• [YOUR TASK]:
According to the text on geosteering, what is the name of the University of Texas project that made the drilling data publicly available?

#### TEXT SECTION ####

I’ve been especially interested in the problem of geosteering. Geosteering is the process of steering a drill during directional well drilling to follow a target stratum (layer of rock) to maximize collection of valuable hydrocarbons. The problem is complicated; essentially an operator is steering a drill thousands of feet under the earth while trying to stay within a stratum which might angle up or down at any given point, and the operator cannot directly detect how that layer is changing. Fortunately, sensors at the drill head (and elsewhere) can generate data which can hint at the drill’s location relative to the target stratum. Successful geosteering depends on using this sensor data to accurately determine the drill head location and doing this quickly enough to steer the drill in real-time. This real-time requirement, combined with the unreliable network constraint, creates an ideal situation for Edge computing.
As with any experiment, the first step is to explore what we know already. In this case we have a reasonable amount of publicly available data courtesy of the University of Texas “University Lands” project. This data consists of actual operations data from companies drilling on lands owned by the UT system. This data gives us an idea of the kinds of sensors actually used during drilling, and the quality of data produced by those sensors. As an example, I’ve taken the data from a well used for exploration. Those interested can find the data here. (Login as guest)

#### SUPPLIED INFORMATION ####

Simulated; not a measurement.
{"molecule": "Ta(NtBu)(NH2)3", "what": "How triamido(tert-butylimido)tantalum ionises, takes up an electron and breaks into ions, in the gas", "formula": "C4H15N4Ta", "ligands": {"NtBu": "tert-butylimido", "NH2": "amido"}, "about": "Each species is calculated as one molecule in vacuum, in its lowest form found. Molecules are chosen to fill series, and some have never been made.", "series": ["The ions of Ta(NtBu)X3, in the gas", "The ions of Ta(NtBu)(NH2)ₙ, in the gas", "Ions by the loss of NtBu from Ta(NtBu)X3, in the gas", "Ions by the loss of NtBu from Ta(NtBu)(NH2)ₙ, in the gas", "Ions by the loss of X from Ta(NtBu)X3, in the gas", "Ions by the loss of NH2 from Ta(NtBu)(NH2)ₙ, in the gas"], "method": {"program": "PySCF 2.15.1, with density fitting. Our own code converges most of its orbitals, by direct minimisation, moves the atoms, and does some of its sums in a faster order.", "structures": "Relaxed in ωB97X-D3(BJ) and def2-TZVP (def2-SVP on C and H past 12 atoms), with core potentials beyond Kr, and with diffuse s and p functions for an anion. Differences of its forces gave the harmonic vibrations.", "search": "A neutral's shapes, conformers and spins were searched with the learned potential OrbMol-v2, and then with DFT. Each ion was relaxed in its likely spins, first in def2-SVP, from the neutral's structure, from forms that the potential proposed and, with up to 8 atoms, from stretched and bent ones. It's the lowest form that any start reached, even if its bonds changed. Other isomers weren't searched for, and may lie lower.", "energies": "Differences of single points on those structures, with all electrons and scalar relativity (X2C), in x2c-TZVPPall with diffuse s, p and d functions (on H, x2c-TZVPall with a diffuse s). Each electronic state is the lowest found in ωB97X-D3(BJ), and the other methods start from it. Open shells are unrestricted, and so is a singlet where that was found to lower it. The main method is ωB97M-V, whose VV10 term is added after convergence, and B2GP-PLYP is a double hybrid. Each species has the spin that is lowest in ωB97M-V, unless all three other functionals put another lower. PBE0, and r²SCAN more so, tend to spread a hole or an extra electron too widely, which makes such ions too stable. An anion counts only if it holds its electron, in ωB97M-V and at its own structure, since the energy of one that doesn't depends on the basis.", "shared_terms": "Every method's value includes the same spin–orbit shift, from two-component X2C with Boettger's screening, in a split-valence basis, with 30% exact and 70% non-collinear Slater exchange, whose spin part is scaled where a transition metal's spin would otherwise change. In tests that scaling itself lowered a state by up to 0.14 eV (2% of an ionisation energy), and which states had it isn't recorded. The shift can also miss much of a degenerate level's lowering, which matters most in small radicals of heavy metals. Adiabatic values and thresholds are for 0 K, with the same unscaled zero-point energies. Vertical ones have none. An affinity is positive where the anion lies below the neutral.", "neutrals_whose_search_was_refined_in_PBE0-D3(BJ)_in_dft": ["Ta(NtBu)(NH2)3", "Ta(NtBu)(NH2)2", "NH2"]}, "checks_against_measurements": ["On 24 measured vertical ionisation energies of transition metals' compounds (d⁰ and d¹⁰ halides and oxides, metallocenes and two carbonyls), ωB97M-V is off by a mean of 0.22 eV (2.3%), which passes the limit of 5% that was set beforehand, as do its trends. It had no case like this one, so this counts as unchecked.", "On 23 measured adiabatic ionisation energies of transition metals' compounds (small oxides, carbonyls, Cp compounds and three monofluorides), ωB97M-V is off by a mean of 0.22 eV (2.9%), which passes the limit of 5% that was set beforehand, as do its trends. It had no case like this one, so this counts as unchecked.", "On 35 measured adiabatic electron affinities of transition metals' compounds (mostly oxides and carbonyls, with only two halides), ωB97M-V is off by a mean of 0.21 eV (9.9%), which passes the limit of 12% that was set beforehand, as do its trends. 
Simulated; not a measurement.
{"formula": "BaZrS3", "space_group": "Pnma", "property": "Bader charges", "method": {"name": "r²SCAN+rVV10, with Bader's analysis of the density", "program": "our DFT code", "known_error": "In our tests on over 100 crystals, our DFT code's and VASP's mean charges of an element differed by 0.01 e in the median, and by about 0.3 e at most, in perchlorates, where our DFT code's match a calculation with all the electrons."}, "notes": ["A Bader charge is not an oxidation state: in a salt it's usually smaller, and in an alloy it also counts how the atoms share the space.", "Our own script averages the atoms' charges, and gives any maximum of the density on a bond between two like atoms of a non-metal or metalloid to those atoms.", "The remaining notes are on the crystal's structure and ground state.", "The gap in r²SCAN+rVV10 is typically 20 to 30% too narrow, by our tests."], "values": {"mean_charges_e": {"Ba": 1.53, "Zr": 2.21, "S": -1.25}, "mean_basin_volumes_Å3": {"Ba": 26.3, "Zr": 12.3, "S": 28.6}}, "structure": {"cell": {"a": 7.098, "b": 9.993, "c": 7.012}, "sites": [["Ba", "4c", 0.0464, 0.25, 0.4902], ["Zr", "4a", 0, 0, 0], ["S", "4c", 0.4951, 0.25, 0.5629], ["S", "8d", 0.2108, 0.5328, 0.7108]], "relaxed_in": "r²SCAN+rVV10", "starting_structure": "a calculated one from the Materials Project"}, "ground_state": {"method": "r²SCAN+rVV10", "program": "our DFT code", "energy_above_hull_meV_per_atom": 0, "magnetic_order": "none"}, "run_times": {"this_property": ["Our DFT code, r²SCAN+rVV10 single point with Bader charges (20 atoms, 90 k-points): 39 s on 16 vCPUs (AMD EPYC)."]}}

####
#### SUPPLIED INFORMATION ####

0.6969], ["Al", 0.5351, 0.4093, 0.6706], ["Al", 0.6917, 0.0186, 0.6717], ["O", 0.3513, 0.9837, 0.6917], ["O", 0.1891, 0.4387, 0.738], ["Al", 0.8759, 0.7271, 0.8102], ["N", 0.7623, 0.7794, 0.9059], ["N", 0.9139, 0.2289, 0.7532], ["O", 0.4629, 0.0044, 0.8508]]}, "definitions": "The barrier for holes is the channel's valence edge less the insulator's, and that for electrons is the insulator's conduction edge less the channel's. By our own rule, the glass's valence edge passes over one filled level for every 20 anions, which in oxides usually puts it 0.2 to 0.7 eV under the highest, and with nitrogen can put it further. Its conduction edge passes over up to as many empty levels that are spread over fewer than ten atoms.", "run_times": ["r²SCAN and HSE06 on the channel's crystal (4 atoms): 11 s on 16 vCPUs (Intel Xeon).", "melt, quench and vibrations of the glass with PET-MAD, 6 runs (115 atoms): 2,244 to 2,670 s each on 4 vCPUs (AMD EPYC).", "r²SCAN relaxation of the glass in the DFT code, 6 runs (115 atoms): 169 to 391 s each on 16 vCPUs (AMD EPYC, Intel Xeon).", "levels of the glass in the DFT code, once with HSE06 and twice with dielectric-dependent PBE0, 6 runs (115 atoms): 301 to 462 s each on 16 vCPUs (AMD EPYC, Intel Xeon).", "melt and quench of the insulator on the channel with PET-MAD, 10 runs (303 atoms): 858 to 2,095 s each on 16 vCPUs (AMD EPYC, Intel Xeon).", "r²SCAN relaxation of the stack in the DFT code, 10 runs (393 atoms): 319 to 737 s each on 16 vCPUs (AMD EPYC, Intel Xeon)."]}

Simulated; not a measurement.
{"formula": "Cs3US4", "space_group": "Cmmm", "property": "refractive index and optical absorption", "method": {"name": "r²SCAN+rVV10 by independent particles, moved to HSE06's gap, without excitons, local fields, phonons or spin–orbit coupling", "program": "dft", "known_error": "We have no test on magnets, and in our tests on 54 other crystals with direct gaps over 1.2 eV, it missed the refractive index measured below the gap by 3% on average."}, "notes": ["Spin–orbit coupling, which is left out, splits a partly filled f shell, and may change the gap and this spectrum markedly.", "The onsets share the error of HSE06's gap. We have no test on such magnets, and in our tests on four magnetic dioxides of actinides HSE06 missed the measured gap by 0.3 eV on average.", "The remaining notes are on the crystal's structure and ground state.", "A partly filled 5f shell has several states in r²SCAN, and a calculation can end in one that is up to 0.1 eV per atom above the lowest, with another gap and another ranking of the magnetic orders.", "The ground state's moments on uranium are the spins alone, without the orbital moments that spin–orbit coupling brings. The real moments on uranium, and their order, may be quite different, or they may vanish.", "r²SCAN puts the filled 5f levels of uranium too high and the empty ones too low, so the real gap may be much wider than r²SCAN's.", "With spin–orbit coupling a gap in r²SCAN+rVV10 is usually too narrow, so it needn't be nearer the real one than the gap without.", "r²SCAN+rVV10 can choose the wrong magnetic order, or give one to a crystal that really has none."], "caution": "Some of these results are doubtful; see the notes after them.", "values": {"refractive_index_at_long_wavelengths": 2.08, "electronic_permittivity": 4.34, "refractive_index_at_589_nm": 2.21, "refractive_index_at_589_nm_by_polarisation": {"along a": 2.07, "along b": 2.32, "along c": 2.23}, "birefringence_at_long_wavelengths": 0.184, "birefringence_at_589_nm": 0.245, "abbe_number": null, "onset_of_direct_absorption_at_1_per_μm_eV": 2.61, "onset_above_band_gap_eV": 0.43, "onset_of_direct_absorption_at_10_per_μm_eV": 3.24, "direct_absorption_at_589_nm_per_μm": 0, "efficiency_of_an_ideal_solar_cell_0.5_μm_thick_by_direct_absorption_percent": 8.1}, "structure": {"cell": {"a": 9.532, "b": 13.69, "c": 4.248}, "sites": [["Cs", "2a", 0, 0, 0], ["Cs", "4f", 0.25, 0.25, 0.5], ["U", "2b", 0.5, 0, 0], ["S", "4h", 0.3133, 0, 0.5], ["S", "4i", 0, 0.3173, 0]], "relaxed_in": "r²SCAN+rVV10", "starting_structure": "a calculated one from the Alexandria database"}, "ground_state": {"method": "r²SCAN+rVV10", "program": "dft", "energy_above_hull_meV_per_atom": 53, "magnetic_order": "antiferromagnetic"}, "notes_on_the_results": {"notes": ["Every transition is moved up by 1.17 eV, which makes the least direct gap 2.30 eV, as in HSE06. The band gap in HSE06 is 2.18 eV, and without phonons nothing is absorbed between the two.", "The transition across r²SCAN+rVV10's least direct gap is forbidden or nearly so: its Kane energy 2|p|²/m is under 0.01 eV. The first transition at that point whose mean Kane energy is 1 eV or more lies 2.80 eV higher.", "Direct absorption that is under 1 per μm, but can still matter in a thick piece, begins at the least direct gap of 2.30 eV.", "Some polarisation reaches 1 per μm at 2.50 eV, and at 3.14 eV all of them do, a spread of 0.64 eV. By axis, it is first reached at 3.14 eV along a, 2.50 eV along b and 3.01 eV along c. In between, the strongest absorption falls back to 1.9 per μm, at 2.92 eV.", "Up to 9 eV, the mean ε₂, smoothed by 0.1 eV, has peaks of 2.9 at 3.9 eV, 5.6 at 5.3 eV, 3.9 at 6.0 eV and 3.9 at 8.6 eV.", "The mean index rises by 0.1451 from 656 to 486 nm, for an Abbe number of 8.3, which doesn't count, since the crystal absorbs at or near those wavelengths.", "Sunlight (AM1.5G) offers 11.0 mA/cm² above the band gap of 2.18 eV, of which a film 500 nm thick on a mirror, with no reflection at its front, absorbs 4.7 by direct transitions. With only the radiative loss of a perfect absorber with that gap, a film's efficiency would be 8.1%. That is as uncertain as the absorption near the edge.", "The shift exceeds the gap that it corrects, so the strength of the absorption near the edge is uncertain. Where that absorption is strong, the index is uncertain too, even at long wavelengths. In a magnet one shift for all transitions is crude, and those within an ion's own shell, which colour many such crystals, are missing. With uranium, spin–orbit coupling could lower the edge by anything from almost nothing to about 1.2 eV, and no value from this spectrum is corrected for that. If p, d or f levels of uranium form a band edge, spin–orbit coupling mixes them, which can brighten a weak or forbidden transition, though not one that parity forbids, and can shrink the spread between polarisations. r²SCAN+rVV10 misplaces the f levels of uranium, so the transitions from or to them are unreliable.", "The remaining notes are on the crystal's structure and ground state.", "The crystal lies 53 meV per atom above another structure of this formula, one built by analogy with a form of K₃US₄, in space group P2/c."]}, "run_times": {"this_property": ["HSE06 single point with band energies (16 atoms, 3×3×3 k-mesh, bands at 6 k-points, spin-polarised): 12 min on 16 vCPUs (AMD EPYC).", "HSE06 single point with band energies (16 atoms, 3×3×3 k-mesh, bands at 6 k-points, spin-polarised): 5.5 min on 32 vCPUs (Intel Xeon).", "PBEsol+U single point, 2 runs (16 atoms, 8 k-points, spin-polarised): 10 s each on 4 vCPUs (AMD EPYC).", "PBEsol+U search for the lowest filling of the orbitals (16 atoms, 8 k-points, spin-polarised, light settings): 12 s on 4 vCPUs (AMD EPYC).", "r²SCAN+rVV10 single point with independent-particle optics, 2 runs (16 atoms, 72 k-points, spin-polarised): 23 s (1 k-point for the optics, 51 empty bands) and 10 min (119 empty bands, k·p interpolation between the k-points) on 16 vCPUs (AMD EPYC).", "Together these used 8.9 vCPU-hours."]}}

####

• [FINAL ANSWER]:
"University Lands"